Work request » Below is a listing from which only part is wanted; return exactly the lines from the one with "HSE06 hybrid DFT run on C54-titanium" up to and including the one with "HSE06 hybrid DFT run on tetragonal".

Input records »
Task: estimate the ωB97M-V//ωB97X-D3(BJ) result for the gas-phase dissociative ionization e⁻ + Rh(hfac)(CO) → Rh(hfac) + CO⁺ + 2 e⁻ (hfac: hexafluoroacetylacetonato) (remark: not checked against measurements; a ground state's spin is unsure).
Answer: thermodynamic threshold energy at 0 K 16.09 eV

Task: estimate the r²SCAN result for a Zn atom (bonded to 4 O; 3.61 Å from the defect) at an O vacancy holding two H (charge +2; as one H on metal and a hydroxyl; the missing O was bonded to 2 Ga and 1 Zn; nearest metals Ga at 1.8 Å, Zn at 2.0 Å, Ga at 2.7 Å, Zn at 3.1 Å and Zn at 3.6 Å) in amorphous InGaZnO4 with a low mass density of 5.24 g cm⁻³ (remark: not checked against measurements; a learned potential made the glass; without the cell's charged background, about 0.2 eV higher per unit of positive charge; with the core hole its sign may differ).
Answer: initial-state contribution to the Zn 1s binding energy shift from the average over Zn atoms in the defect-free film 0.19 eV and initial-state Zn 1s core-level shift (CLS) from the same atom's binding energy in the pristine structure 0.23 eV

Q: What does r2SCAN+rVV10 give for the band of the symmetric Hf-Cl stretch of Cl bonded to Hf (one mode per cell) at the reacting site after the step Si-H* + HfCl4 → Si-HfCl3* + HCl on H:Si0.5Ge0.5(100)-2×1 with both atoms of every dimer singly H-terminated (slab model with a cell area of 1.2 nm²) (remark: one random arrangement of the alloy; the product may have lower forms)?
A: The ν̃_harm is 379 cm⁻¹ and the harmonic vibrational frequency upon H-to-D isotopic substitution is 379 cm⁻¹.

Q: What does RPBE//rev-vdW-DF2 give for the reaction Rh(EtCp)* → Rh(cyclo[C(CHCH3)CHCHCHCH])* + H* on Rh(111) precovered with 4.0 N per nm² (periodic surface cell of 1.01 square nanometres) (remark: it binds differently on the clean surface)?
A: The transition-state energy relative to that on the clean surface, both referenced to the gas phase is -0.05 eV.

Task: estimate the HSE06 result for As at the Se position (As(Se)) in α-GeSe (remark: may be too deep; not checked against measurements).
Answer: (0/1−) thermodynamic transition level above the valence band edge 0.16 eV and (0/1−) thermodynamic transition level below the conduction band edge 1.21 eV

Task: estimate the ωB97X-D3(BJ) result for the gas-phase reaction MoOF4 + Si(OCH3)(OSiH3)3 → MoO(CH3O)F3 + SiF(OSiH3)3 (second reactant: a molecular model of a methoxy group; surface modeled: silica).
Answer: r(Mo–F) of the reacting bond in the first reactant 1.84 Å, Mo-F Mayer BO (reacting bond, reactant 1) 0.90, q_Hirshfeld(Mo) in the first reactant 1.13 e, length of the reacting Si–O bond in the second reactant 1.62 Å, MBO(Si–O) for the reacting bond in the second reactant 1.24 and net atomic charge of the reacting Si in reactant 2 by Hirshfeld partitioning 0.6 e

Task: estimate the r2SCAN-D4//ωB97X-D3(BJ) result for Cl⁻ production by DEA to gas-phase MoO2Cl2(OH2) with MoO2Cl(OH2) as the neutral fragment (remark: not checked against measurements).
Answer: thermodynamic threshold energy at 0 K 0.20 eV

Task: estimate the PBEsol + spin-orbit coupling + Landauer transport result for the bcc Mo(110) / P-3m1 Pt2Al3(11-20) junction (stack order bottom → top, 11:2 coincidence-lattice match, strained by at most 0.6%, twist angle 9° between consecutive crystals' close-packed rows) (remark: the same calculation in r2SCAN missed its lab check on sharp joins of pure metals; an idealized interface).
Answer: resistance–area product (RA) 2.31 fΩ m², mean electron reflectance for upward incidence from the lower Mo 77.7 %, mean backscattering probability for electrons from the upper Pt2Al3 44.3 % and ballistic Landauer conductance per unit area 0.2639 ×10¹⁵ S/m²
DFT results

DFT (PBEsol) run on Ag2Ga5Al [I4/mmm] finished: average volume per atom = 17.1 Å^3/atom
HSE06 hybrid DFT run on cubic spinel cadmium indate finished: enthalpy of formation = -1.54 eV per atom
r2SCAN meta-GGA run on tetragonal Sr2MnO2Cl2 [I4/mmm], -0.8% [001] uniaxial strain finished: net spin moment = 0.71 Bohr magnetons per atom
HSE06 hybrid DFT run on orthorhombic beryllium mercury cadmium telluride (BeHgCdTe3) [Imm2], cell parameters taken from BeHgZnTe3 finished: computed bandgap = 1.63 eV
HLE17 run on hexagonal molybdenum cobalt silicide (MoCoSi) [P-62m], cell parameters taken from TiCoSi finished: computed bandgap = 0.00 eV
DFT-LDA run on rhombohedral CdB2SiO6 [R-3] finished: mean electronic dielectric constant ε∞ = 3.509, directionally averaged long-wavelength refractive index = 1.873, refractive index difference ne − no = -0.095
r2SCAN meta-GGA run on orthorhombic SbNO [I212121] finished: average volume per atom = 19.9 Å^3/atom
MGGAC run on trigonal La6Cu2SiGeSe14 [P3], -3.6% [1-100] uniaxial strain finished: computed direct gap Eg,dir = 2.050 eV
HSE06 hybrid DFT run on C54-titanium disilicide, -2.4% (001) biaxial strain finished: average volume per atom = 13.3 Å^3/atom; vs observed: unstrained TiSi2 (Fddd): volume = 14.14 Å³/atom (diffraction)
HSE06 hybrid DFT run on tetragonal Ta5V intermetallic [P4/mmm] finished: average volume per atom = 17.3 Å^3/atom
BEEF-vdW run on Rb2ZnO2 [Ibam] finished: enthalpy of formation = -1.31 eV per atom
DFT (PBEsol) run on BaIrNiAu [R3m] finished: lowest zone-center optical phonon frequency (negative if imaginary) = 45.34 1/cm, 300 K lattice-scattering resistivity in the basal plane = 15.75 uOhm cm, phonon-limited resistivity along the c axis at 300 K = 80.48 uOhm cm, EPC constant λ = 0.487, electron mean free path at 300 K = 16.20 nm
HSE06@PBE run on SrZn2P2 [P-3m1] finished: computed direct gap Eg,dir = 1.780 eV; vs observed: smallest direct gap = 1.89 eV (powder, diffuse reflectance)
r2SCAN meta-GGA run on cubic yttrium aluminum tin carbide (Y6AlSnC2) [Fm-3m] finished: average DOS within approximately ±0.2 eV of the Fermi level = 0.283 states/eV per atom
MACE-MPA-0 (machine-learned potential) run on monoclinic ordered Sr0.75Ca0.25Ge [Cm] finished: average volume per atom = 28.2 Å^3/atom
r2SCAN+D3(BJ) run on monoclinic Au2CdSnS3Se [Cm] finished: computed bandgap = 0.50 eV
SevenNet-l3i5 (machine-learned potential) run on FeNiP [P-62m], +1.8% shear strain between [11-20] and [0001] finished: lowest zone-center optical phonon frequency (negative if imaginary) = 58.55 1/cm
DFT (PBEsol) run on tetragonal VPd6In intermetallic [P4/mmm] finished: enthalpy of formation = -0.39 eV per atom
PET-OMat-S (machine-learned potential) run on tetragonal Ti2VBi intermetallic [P4/mmm] finished: C44 = 33.74 GPa, Poisson's ratio (Voigt–Reuss–Hill average) = 0.335, vL (polycrystal) = 4.426 km/s, shear sound speed (polycrystalline) = 2.207 km/s, ΘD (elastic) = 280.9 K
Stillinger-Weber (force field) run on CdTe [C2] finished: average volume per atom = 32.1 Å^3/atom; vs observed: CdTe (F-43m): volume = 34.01 Å³/atom (diffraction)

Response area »
HSE06 hybrid DFT run on C54-titanium disilicide, -2.4% (001) biaxial strain finished: average volume per atom = 13.3 Å^3/atom; vs observed: unstrained TiSi2 (Fddd): volume = 14.14 Å³/atom (diffraction)
HSE06 hybrid DFT run on tetragonal Ta5V intermetallic [P4/mmm] finished: average volume per atom = 17.3 Å^3/atom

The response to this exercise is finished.